Suspended Tower, 2013
graphite and ink
20 x 15 inches

Leaning Towers, 2013
graphite and ink
20 x 15 inches

                                        Projects and available works by Stephen Talasnik

Press Release

The November/December exhibition at the Marsha Mateyka Gallery features recent drawings and sculptures by New York artist, Stephen Talasnik.  Titled "Linear Transformations, Structures of Questionable Origins", this exhibition contains both large and small scale drawings and wall-hung sculptures.  It will be the artist's fifth solo exhibition, at the gallery.

Stephen Talasnik is well known for his extraordinary drawings.  For more than 20 years these drawings have been exhibited and collected both in the US and more widely in Europe.  The artist's drawing process is complex and innovative.  Graphite marks on paper are often erased, abraded with unconventional tools and reworked until images appear that are both ephemeral and physically embedded in the paper.

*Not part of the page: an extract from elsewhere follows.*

According to MS2, an iridium substitutional on silver (Ir_Ag) in orthorhombic Cu₂AgPS₄ in Pmn2₁ (1 out of 4) has a net spin magnetisation per cell of 2 Bohr magnetons and a largest atomic spin magnetic moment of 0.902 Bohr magnetons. According to PBEsol, an antimony substitutional on silicon (Sb_Si) in high-pressure clinoenstatite (magnesium metasilicate) (1 out of 12) has a net spin magnetisation per cell of 1 Bohr magnetons and a largest atomic spin magnetic moment of 0.201 Bohr magnetons. At the mTASK level, a phosphorus substitutional on sulfur (P_S) (site 2 of 3) in trigonal Al₂Ga₆Se₅S₃ in P3m1 (1 out of 9) shows a net spin magnetisation per cell of 1 Bohr magnetons and a largest atomic spin magnetic moment of 0.301 Bohr magnetons. According to HISS, the neutral cobalt vacancy (V_Co) in monoclinic strontium cobalt tungstate in P2₁/c (supercell size: 40 atoms) (remark: doubtful: the result may owe much to the strain of another method's geometry) has a net spin magnetisation per cell of 7 Bohr magnetons and a largest atomic spin magnetic moment of 3.026 Bohr magnetons. At the RS-DDH level, an antimony substitutional on tellurium (Sb_Te) in hexagonal Na₃TeH in P6₃/mmc (1 out of 6) shows a net spin magnetisation per cell of 1 Bohr magnetons and a largest atomic spin magnetic moment of 0.431 Bohr magnetons. According to r²SCAN, a gadolinium substitutional on barium (Gd_Ba) in cubic barium stannate (25% Gd-doped) (remark: doubtful) has a net spin magnetisation per cell of 6.844 Bohr magnetons and a largest atomic spin magnetic moment of 6.958 Bohr magnetons. According to r²SCAN, the neutral phosphorus vacancy (V_P) (site 2 of 2) in orthorhombic Rb₂P₃ in Fmmm (supercell size: 30 atoms) has a net spin magnetisation per cell of 1 Bohr magnetons and a largest atomic spin magnetic moment of 0.199 Bohr magnetons. At the PBEsol level, a neutral Ba vacancy (next to 3 O and 3 S) in Ba3OS2 in P-3m1 (24-atom cell) shows a net spin magnetisation per cell of 1.957 Bohr magnetons and a largest atomic spin magnetic moment of 0.157 Bohr magnetons. According to r²SCAN, the neutral scandium vacancy (V_Sc) in rhombohedral ScInO₃ in R3m (supercell size: 35 atoms) has a net spin magnetisation per cell of 3.001 Bohr magnetons and a largest atomic spin magnetic moment of 0.654 Bohr magnetons. According to MS1, a phosphorus substitutional on selenium (P_Se) in tetragonal Mn₂Sr₂OSe₂F₂ in I4/mmm (1 out of 8) (remark: doubtful) has a net spin magnetisation per cell of 0.048 Bohr magnetons and a largest atomic spin magnetic moment of 4.308 Bohr magnetons. At the PBEsol level, Cl substituting for O (6-fold site) in Ba3SrNb2O9 in P-3m1 (1 in 18) (remark: doubtful) shows a net spin magnetisation per cell of 0.376 Bohr magnetons and a largest atomic spin magnetic moment of 0.076 Bohr magnetons. According to N12, a platinum substitutional on copper (Pt_Cu) in chalcopyrite-type CuPN₂ (1 out of 8) has a net spin magnetisation per cell of 0.999 Bohr magnetons and a largest atomic spin magnetic moment of 0.530 Bohr magnetons. According to r²SCAN, a carbon substitutional on nitrogen (C_N) (3-fold site) in orthorhombic Hf₃N₂O₃ in Cmc2₁ (1 out of 8) has a net spin magnetisation per cell of 1 Bohr magnetons and a largest atomic spin magnetic moment of 0.488 Bohr magnetons. According to PBEsol, a neutral Ru vacancy (next to 12 Ru) in Ru3Co in P-6m2 (36-atom cell) (remark: doubtful) has a net spin magnetisation per cell of 10.95 Bohr magnetons. At the r²SCAN level, a neutral Cd interstitial in Cd5ZnS3Te3 in Cm (36-atom cell) (remark: doubtful) shows a net spin magnetisation per cell of 0.250 Bohr magnetons and a largest atomic spin magnetic moment of 0.061 Bohr magnetons. At the PBEsol level, Re substituting for Ta in TaCo2 in Fd-3m (1 in 8) (remark: doubtful) shows a net spin magnetisation per cell of 4.575 Bohr magnetons. At the LDA level, a selenium substitutional on gallium (Se_Ga) in chalcopyrite copper gallium sulfide (10% Se-doped) shows a net spin magnetisation per cell of 1 Bohr magnetons and a largest atomic spin magnetic moment of 0.266 Bohr magnetons. According to PBEsol, a molybdenum substitutional on rhenium (Mo_Re) in orthorhombic ReLi₅N₄ in Pmmn (1 out of 4) has a net spin magnetisation per cell of 0.996 Bohr magnetons and a largest atomic spin magnetic moment of 0.168 Bohr magnetons. At the r²SCAN level, a strontium substitutional on potassium (Sr_K) in rhombohedral K₂B₂ZrO₆ in R3̄m (1 out of 8) shows a net spin magnetisation per cell of 0.938 Bohr magnetons and a largest atomic spin magnetic moment of 0.334 Bohr magnetons. At the mBEEF level, the neutral carbon vacancy (V_C) in monoclinic HfCrCN in Cm (supercell size: 32 atoms) (remark: doubtful) shows a net spin magnetisation per cell of 0.250 Bohr magnetons and a largest atomic spin magnetic moment of 3.016 Bohr magnetons. At the r²SCAN level, the neutral copper vacancy (V_Cu) in monoclinic W₂GaCuO₈ in C2/c (supercell size: 48 atoms) shows a net spin magnetisation per cell of 1 Bohr magnetons and a largest atomic spin magnetic moment of 0.323 Bohr magnetons. According to PBEsol, neutral cadmium on the tellurium site (Cd_Te) in trigonal Cd₃S₂Te in P3m1 (supercell size: 24 atoms) (remark: doubtful) has a net spin magnetisation per cell of 0.121 Bohr magnetons and a largest atomic spin magnetic moment of 0.009 Bohr magnetons. According to PBEsol, the neutral hydrogen vacancy (V_H) in cubic CsB₃H₃ in Fm3̄m (supercell size: 28 atoms) has a net spin magnetisation per cell of 0.999 Bohr magnetons and a largest atomic spin magnetic moment of 0.352 Bohr magnetons. At the LDA level, a germanium substitutional on gallium (Ge_Ga) in tetragonal gallium niobate in I4̄ (1 out of 4) shows a net spin magnetisation per cell of 1 Bohr magnetons and a largest atomic spin magnetic moment of 0.205 Bohr magnetons. According to r²SCAN, an arsenic substitutional on sulfur (As_S) (site 1 of 4) in trigonal Zn₅HgS₄Se₂ in P3m1 (1 out of 16) (remark: doubtful: the moment doesn't fit the electron count, so bands are partly filled on this k-mesh) has a net spin magnetisation per cell of 0.556 Bohr magnetons and a largest atomic spin magnetic moment of 0.128 Bohr magnetons. According to vdW-DF-cx, neutral interstitial fluorine (Fᵢ) in monoclinic TiHfSr₂O₆ in C2/m (supercell size: 30 atoms) has a net spin magnetisation per cell of 1 Bohr magnetons and a largest atomic spin magnetic moment of 0.456 Bohr magnetons. At the PBEsol level, P substituting for O (site 1 of 2) in MgAl2TiO6 in R3 (1 in 24) shows a net spin magnetisation per cell of 1 Bohr magnetons and a largest atomic spin magnetic moment of 0.377 Bohr magnetons. According to r²SCAN, a nitrogen substitutional on oxygen (N_O) (site 2 of 3) in weberite strontium pyroantimonate (1 out of 28) has a net spin magnetisation per cell of 1 Bohr magnetons and a largest atomic spin magnetic moment of 0.720 Bohr magnetons. According to optPBE-vdW, a neutral Bi vacancy (4-fold site) in CsMg4Bi3 in P4/mmm (32-atom cell) has a net spin magnetisation per cell of 0.999 Bohr magnetons and a largest atomic spin magnetic moment of 0.048 Bohr magnetons. According to r2SCAN+rVV10, neutral phosphorus on the zinc site (P_Zn) in hexagonal Zn₂AgCa₂P₃ in P6₃/mmc (supercell size: 48 atoms) (remark: doubtful) has a net spin magnetisation per cell of 0.389 Bohr magnetons and a largest atomic spin magnetic moment of 0.104 Bohr magnetons. According to PBEsol, Ge substituting for As in YFe4As2 in P42/mnm (1 in 8) (remark: doubtful) has a net spin magnetisation per cell of 10.85 Bohr magnetons. At the LDA level, a neutral Ba vacancy in Ba2ScBiO6 in R-3 (30-atom cell) (remark: doubtful: the moment doesn't fit the electron count, so bands are partly filled on this k-mesh) shows a net spin magnetisation per cell of 1.337 Bohr magnetons and a largest atomic spin magnetic moment of 0.241 Bohr magnetons.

His drawings are in major public collections including the National Gallery of Art, Smithsonian American Art Museum, Whitney Museum, Metropolitan Museum of Art, the Albertina, British Museum, Stedeljk Museum Amsterdam, the State Museum of Art Berlin and the Pompidou.

In 2001, Stephen Talasnik began making sculpture.  He seems to delight in the divergence between sculpture and drawing.  Of his recent works, the artist has commented:

    "The work in this exhibition reflects my ongoing investigation of fictional engineering, archeology, and "objecthood".
    My sculpture evolves much like a wandering repetitive drawing; improvised, organic, and suggestively infinite.  The sculpture is comprised of the "bones" of structure, the objects are skeletal.  Without skin, these objects allude to an invented anatomy.
    With an ongoing simultaneous investigation of drawing, I explore the unlimited language of infrastructure.  There is never an attempt to use nature or architecture as inspiration.  It is my ambition to use these complementary elements as a departure; my responsibility is to absorb the real and drag it through my experience in an attempt to create something invented or innovative.
    Both in the case of drawing and sculpture, there is never any measurement.  Instead I rely on intuition and instinct to examine the geometrical language of the organic....."

As with his drawings, Stephen Talasnik sculptures range in size from intimate to very large.  Examples of the latter include several outdoor, site specific installations: "Stream" 2010 and "Shackleton" 2012 both at Storm King Art Center, Mountainville, NY and "Floating World" at Denver Botanic Gardens, Denver, CO in 2012.*

* Catalogue available


The Washington Post
December 14, 2014, section E4

“In the Galleries / Playful perspectives on points of view"
by Mark Jenkins

Stephen Talasnik

Using nothing more than a hard pencil and soft paper, Stephen Talasnik constructs something like towers and trestles.   His drawings in “Linear Transformations, Structures of Questionable Origins” at the Marsha Mateyka Gallery, resemble architectural and machine-part renderings.   Yet they’re neither modeled on nor representative of actual things.   The New York artist was shaped by his childhood in a largely industrial neighborhood of Philadelphia, but he transforms those shipyards and refineries into something poetic and ethereal.

Talasnik doesn’t build up the drawings, but he does excavate them, digging into the paper with erasers and honed graphite tips.  This gives an engraved appearance to some of his pictures, which resemble etchings even though the sharpest thing that’s touched them is a pencil point.  Standouts such as the six-foot-high “Propellor” have a softer look, due to both the heavily worked paper and the range of rich grays.

Since 2001, the artist has been expanding his style into sculpture, assembled from wooden sticks bonded by gobs of clear polymer. (As in his drawings, Talasnik contrasts refined totalities with rough details.)  The 3-D works here suggest baskets as well as steel latticework, but the most striking one, “Leaning Tower”, is the least delicate.  The small wooden wall piece is coated with pulverized stone, giving it a monumental quality.  It’s as if Talasnik is signaling his readiness to stop engineering and start building.